Start with $2n^2$ coins, and group them into $n$ groups of $2n$. Flip them all. The probability that, within each group, you get exactly $n$ heads, is $$2^{-2n^2} \left( \frac{(2n)!}{n! \ n!} \right)^n.$$ The probability that, in each group, you get precisely $n+x$ heads, is $$2^{-2n^2} \left( \frac{(2n)!}{(n+x)!(n-x)!} \right)^n.$$ The ratio of the two is $$\left( \frac{n! \ n!}{(n+x)! (n-x)!} \right)^n.$$

What I want to do is use the central limit theorem. The trouble is that the versions of the CLT that I know work in a fixed number of dimensions, not a growing number. But here is a rough approach which I hope makes your answer plausible.

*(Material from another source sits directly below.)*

Relaxed structures: HgP4

One point defect at a time was put into HgP4: P vacancy (next to 2 P); Hg vacancy; P-on-Hg antisite. The perfect cell has 40 atoms. Its lattice was held, and the atoms relaxed.

A neutral P vacancy (next to 2 P) in HgP4 (P21/c), 40-atom cell, relaxed in r2SCAN:
39
Lattice="-3.7326 5.2574 -7.2815 3.7326 5.2574 7.2815 7.2587 0 -7.9821" pbc="T T T"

Let's collapse the boundaries between the groups and just ask about getting $n^2$ total heads, versus $n(n+x)$ total heads. The expected number of heads is $n^2$ and the standard deviation is $\sqrt{2n^2}/2 = n/\sqrt{2}$, so $n(n+x)$ heads is $\sqrt{2} x$ standard deviations away from the mean. By the central limit theorem, we expect the probability of $n(n+x)$ heads to be a factor of $e^{-(\sqrt{2} x)^2/2} = e^{-x^2}$ smaller than the probability of $n^2$ heads. This part is rigorous.

Here comes the fuzzy part. The most likely way to get $n^2$ heads is that each group gets $n$, and the most likely way to get $n(n+x)$ heads is that each group gets $n+x$. So it doesn't surprise me that the ratio is also $e^{-x^2}$ here.